■ HOW TO COMPLETE THIS TASK ■
Decide whether each of these three statements agrees with the text about Meriç Algün Ringborg. Reply yes or no for each one and quote the exact words that settle it.
1. The plot centers on four characters.
2. Mark seems to have only six months to live.
3. It is certain that Peter is a detective.

■ SOURCE TEXT ■
####
In Focus: Meriç Algün Ringborg
The act of writing and the ‘shadowy constitution of authorship’
The act of writing and the ‘shadowy constitution of authorship’
Meriç Algün Ringborg is writing a love story. It is funny and sad and, at times, quite strange. It is eerily generic (as we fear all love stories to be) and maddeningly unresolved (as we know all loves stories are). It is, to be honest, an episodic train-wreck of intrigue, indulgence, delusion, desertion, infidelity and betrayal. One reads it and wonders if it will ever come to an end, if it will ever exhaust itself, if it will ever give the emotional turmoil a rest and allow the lovers – and, with them, us – to walk away, whole and unbroken, without regret. The plot revolves around three characters: Mark, his wife Maria and a man she falls in love with named Peter. Mark, it seems, has only six months to live. Peter may or may not be a detective, and he also may or may not be engaged. Maria, clearly, is a drama queen, a woman prone to erratic passions, a woman who doesn’t know what she wants. Ringborg’s narrative is a thriller, a murder mystery and a detective story. It is, at once, both smooth and disjointed.
####
■ DATA LISTING ■
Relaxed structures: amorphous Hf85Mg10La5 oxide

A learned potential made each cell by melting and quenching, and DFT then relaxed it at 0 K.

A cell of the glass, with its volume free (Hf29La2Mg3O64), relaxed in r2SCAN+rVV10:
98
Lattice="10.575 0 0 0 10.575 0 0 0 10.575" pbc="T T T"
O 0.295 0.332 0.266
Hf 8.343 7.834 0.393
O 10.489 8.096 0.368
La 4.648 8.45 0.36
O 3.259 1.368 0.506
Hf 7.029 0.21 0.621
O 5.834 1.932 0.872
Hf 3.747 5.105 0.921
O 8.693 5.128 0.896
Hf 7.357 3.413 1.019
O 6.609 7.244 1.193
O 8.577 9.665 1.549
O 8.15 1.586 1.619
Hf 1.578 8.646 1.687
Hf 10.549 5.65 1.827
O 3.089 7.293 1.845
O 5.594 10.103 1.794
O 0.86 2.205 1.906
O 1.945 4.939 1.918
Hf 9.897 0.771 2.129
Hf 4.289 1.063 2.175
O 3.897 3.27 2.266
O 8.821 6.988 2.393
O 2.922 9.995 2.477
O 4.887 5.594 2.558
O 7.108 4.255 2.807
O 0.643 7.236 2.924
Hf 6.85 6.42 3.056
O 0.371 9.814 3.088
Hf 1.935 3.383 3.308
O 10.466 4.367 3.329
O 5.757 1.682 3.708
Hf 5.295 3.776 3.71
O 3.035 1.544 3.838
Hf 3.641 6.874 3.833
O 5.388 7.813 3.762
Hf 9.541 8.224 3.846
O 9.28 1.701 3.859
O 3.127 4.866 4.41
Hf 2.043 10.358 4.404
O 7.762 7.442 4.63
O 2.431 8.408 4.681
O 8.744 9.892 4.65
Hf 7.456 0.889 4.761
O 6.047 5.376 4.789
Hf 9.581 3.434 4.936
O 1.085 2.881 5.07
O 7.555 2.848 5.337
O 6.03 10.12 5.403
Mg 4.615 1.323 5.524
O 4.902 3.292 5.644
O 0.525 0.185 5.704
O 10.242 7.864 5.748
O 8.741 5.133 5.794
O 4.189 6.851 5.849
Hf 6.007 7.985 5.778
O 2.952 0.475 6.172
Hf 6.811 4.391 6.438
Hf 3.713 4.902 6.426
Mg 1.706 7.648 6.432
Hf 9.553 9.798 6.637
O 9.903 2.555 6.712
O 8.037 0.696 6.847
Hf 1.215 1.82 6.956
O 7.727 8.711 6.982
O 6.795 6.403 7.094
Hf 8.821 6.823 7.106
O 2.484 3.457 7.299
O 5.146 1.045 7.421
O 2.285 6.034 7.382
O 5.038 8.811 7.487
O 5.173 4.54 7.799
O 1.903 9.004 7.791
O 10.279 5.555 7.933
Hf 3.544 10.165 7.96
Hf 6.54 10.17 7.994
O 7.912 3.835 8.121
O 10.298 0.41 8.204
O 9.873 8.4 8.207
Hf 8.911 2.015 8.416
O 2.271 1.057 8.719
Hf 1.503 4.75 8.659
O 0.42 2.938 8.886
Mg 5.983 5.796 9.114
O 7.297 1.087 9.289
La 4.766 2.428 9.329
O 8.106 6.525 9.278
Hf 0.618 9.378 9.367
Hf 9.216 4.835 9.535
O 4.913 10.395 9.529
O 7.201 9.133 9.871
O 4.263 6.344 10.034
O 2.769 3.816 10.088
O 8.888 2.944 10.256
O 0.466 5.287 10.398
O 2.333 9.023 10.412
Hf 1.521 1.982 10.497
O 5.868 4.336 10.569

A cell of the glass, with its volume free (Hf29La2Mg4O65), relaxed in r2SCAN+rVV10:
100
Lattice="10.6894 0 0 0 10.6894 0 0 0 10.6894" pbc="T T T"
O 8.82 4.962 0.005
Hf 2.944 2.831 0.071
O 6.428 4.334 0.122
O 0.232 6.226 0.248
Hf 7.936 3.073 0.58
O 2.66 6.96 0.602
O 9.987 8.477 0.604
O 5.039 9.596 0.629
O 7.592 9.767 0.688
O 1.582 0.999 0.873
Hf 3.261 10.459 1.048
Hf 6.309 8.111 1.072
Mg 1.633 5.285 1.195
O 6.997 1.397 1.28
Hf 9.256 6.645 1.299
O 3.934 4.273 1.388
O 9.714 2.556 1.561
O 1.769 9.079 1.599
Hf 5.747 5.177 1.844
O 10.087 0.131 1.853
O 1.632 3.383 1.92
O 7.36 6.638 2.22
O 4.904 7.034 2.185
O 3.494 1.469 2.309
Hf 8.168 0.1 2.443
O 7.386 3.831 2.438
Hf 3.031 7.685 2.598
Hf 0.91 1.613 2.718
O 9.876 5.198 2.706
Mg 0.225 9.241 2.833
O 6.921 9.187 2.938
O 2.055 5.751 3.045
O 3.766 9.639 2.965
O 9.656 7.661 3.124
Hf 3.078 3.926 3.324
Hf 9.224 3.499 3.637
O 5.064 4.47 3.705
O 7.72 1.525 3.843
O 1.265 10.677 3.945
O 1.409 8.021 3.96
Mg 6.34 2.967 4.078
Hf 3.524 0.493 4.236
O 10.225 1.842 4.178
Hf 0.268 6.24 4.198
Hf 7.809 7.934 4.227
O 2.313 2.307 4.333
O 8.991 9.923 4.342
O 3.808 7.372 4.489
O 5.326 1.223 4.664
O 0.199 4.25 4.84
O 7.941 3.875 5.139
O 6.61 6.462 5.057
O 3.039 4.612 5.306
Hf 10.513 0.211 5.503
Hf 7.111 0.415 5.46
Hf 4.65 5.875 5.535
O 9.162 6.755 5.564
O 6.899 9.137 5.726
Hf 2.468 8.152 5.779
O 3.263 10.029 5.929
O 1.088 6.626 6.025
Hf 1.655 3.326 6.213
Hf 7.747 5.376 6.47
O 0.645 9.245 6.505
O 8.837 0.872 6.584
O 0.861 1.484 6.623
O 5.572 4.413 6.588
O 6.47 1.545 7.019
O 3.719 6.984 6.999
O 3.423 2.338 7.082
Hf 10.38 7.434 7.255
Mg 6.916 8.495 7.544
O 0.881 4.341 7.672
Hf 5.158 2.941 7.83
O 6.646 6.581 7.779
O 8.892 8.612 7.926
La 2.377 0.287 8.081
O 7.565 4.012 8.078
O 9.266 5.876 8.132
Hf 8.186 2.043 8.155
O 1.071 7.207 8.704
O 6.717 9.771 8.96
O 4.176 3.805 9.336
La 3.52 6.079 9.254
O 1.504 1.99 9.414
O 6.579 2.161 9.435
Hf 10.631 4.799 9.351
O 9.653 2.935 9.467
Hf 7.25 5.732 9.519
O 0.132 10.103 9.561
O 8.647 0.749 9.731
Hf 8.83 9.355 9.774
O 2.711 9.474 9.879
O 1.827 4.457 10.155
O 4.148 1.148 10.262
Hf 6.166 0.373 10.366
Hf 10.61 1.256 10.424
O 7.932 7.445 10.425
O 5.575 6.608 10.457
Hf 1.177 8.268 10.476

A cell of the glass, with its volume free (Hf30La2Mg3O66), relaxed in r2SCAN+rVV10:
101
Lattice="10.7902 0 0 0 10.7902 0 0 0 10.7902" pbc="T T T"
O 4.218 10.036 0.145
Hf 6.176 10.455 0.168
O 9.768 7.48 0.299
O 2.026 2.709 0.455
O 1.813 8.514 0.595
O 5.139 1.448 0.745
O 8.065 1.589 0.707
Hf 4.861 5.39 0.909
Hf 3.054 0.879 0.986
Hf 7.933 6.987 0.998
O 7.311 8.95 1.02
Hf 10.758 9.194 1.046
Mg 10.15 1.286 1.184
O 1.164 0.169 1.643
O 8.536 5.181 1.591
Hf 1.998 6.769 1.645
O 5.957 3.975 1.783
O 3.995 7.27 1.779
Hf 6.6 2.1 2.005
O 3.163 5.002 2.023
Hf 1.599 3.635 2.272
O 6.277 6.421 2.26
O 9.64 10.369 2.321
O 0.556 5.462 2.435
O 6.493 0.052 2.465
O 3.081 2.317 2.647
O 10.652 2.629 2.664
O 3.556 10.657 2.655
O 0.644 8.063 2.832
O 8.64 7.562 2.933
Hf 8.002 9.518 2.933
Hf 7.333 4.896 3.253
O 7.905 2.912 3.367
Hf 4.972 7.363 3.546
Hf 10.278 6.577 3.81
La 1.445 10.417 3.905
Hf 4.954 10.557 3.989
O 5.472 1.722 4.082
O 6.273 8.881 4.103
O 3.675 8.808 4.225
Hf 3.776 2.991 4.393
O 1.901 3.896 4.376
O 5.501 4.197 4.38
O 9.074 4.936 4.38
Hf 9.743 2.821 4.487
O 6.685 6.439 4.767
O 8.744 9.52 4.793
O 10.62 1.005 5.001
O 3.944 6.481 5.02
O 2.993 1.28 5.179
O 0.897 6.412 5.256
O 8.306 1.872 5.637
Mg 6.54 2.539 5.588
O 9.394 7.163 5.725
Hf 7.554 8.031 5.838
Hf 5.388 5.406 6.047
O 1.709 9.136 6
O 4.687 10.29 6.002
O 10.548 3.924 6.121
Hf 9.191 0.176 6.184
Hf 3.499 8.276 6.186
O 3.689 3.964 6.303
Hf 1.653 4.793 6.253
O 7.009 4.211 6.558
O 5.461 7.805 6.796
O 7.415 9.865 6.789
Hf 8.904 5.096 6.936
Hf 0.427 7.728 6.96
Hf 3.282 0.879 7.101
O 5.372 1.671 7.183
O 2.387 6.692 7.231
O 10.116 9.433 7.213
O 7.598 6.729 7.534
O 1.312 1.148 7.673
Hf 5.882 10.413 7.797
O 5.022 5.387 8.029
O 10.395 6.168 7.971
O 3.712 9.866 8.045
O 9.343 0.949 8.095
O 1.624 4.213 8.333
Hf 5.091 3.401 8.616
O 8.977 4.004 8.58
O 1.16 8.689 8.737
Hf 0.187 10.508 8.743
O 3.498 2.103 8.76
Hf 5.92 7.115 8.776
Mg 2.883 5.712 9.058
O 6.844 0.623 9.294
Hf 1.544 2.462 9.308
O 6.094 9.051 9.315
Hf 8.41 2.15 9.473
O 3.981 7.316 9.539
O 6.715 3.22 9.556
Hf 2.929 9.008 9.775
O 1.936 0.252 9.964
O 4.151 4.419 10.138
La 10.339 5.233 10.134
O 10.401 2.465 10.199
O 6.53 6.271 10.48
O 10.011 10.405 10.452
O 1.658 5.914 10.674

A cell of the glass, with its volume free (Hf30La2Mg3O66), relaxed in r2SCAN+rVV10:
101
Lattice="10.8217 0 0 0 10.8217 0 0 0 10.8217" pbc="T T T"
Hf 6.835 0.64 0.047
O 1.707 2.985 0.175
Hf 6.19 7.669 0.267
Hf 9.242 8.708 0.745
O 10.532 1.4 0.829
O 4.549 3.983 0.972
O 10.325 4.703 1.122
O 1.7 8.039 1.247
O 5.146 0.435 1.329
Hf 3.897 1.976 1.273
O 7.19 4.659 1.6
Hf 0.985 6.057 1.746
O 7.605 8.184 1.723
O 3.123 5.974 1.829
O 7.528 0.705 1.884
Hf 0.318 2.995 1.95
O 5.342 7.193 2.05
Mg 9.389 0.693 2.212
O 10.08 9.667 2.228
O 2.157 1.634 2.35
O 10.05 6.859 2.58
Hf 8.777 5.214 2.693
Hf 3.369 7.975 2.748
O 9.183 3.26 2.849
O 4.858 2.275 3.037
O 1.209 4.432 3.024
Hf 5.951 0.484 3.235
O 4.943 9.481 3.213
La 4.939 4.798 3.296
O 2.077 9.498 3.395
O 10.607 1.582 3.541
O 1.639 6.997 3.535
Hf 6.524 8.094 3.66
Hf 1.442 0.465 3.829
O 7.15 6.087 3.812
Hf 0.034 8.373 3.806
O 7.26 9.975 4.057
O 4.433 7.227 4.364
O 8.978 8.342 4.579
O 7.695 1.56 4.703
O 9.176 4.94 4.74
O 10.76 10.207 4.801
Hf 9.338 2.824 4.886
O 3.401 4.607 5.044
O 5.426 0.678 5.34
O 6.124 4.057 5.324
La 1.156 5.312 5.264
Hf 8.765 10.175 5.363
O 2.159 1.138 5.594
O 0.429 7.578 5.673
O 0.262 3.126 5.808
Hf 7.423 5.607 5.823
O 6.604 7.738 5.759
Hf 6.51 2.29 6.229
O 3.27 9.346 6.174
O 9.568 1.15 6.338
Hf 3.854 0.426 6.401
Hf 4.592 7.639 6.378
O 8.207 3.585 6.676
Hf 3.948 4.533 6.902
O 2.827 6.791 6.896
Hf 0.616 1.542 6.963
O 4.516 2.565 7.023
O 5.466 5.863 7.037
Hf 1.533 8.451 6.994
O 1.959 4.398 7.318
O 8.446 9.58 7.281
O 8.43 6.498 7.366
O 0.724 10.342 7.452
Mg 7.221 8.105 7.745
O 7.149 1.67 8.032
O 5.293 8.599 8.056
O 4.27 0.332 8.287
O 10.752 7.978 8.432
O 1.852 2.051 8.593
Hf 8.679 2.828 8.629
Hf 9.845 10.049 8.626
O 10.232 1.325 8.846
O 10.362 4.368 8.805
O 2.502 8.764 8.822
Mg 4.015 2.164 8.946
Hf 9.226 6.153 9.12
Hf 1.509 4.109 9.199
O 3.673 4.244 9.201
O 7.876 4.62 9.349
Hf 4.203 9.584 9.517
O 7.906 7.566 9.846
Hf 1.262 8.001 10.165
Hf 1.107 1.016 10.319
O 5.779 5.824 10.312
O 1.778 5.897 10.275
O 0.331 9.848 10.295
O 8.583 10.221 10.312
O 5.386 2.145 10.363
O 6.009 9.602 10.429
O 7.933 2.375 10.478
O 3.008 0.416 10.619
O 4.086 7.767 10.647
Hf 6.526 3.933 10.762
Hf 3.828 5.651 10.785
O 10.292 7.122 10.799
####
■ COMPLETED EXERCISE ■
1. No: "The plot revolves around three characters"
2. Yes: "Mark, it seems, has only six months to live."
3. No: "Peter may or may not be a detective"